Rate (words per minute) is addressed during assessments and is not a focus of the intervention itself.   This program integrates these key elements during the intervention:
1. Accuracy
2. Fluency
3. Comprehension
 
Research supports the efficacy of repeated reading and modeled reading as important strategies for furthering the skills of accuracy, fluency, and comprehension.  The 1997 report by the National Reading Panel joined the discussion on the importance of fluency and stated, “If text is read in a laborious and inefficient manner, it will be difficult for the child to remember what has been read and to relate the ideas expressed in the text to his or her background knowledge.”  Many more researchers agree with this notion (Allington, R. 1983; Adams 1998; Rasinski 1990; Smith, F 1999).

The reader in Score 4 Reading is compelled to generate successful reading (feels comfortable, sounds natural, and makes sense).  This is accomplished by a six step process that includes repeated reading and listening to a model of successful reading on a CD.  The stories are modeled using natural phrasing that sounds like talking.  Research studies continue to support the need for struggling readers to listen to repeated reading that is well modeled “as it improves reading fluency” (Allington, R. 2002; Reutzel, D. R. and Hollingsworth, P. M. 1993).

Score 4 Reading stories are divided into parts, and the last part is not recorded or read to the reader.  The reader is required to generate successful reading with the last part even though he or she has never heard that part.  This cold read with an adult guide nearby, allows the reader to safely experiment with newly acquired strategies.  A simple guided reading process is used to generate successful reading.  The National Reading Panel (NRP 1997) concluded that on the basis of a detailed analysis of the available research that met NRP methodological criteria, “guided repeated reading procedures had a significant and positive impact on word recognition, fluency, and comprehension across a range of grade levels.”  This view is supported by many research studies (Dowhower, S. 1987; Pressley M. 2002).

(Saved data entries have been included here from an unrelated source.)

{"compound": "wurtzite-derived ZnTiN2", "method": "DD-r2SCANH with spin-orbit coupling", "Eg^dir − Eg (DD-r2SCANH) [eV]": 0.42}
{"compound": "rhombohedral ScIn3S6", "space_group": "No. 146", "method": "DD-r2SCANH with spin-orbit coupling", "Eg^dir − Eg (DD-r2SCANH) [eV]": 0.12}
{"compound": "tetragonal CuIn2PS2", "space_group": "No. 119", "method": "DD-r2SCANH with spin-orbit coupling", "Eg^dir − Eg (DD-r2SCANH) [eV]": 0.00}
{"compound": "hexagonal ordered GaSe0.75S0.25", "space_group": "No. 186", "method": "DD-r2SCANH with spin-orbit coupling", "Eg^dir − Eg (DD-r2SCANH) [eV]": 0.03}
{"compound": "Ga4AsP3", "space_group": "Amm2", "method": "DD-r2SCANH with spin-orbit coupling", "Eg^dir − Eg (DD-r2SCANH) [eV]": 0.10}
{"compound": "dolomite CaMg(CO3)2", "space_group": "No. 148", "method": "DD-r2SCANH", "Eg^dir − Eg (DD-r2SCANH) [eV]": 0.53}
{"compound": "cubic Ca6TiO8", "space_group": "No. 225", "method": "DD-r2SCANH", "Eg^dir − Eg (DD-r2SCANH) [eV]": 0.00}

In Score 4 Reading, an adult is responsible for judging the reading according to a stringent scoring guide before allowing the reader to move to another part of the text.  The reader is required to perform at the highest standard on the scoring guide in accuracy, fluency, and comprehension throughout the sessions.  According to a report in Learning Disabilities Research (2005), “accuracy and fluency are critical factors in insuring that children understand what they read.”

Frequent feedback is given to readers throughout the sessions.  Every passage is broken into parts and readers are given feedback on all parts.  The Center for the Improvement of Early Reading Achievement (CIERA 2003) stated, “Students that read and reread passages orally as they receive guidance and/or feedback become better readers.”  This study discusses the effectiveness of tape-assisted reading, partner reading, silent reading, and oral reading.  These are all components of Score 4 Reading.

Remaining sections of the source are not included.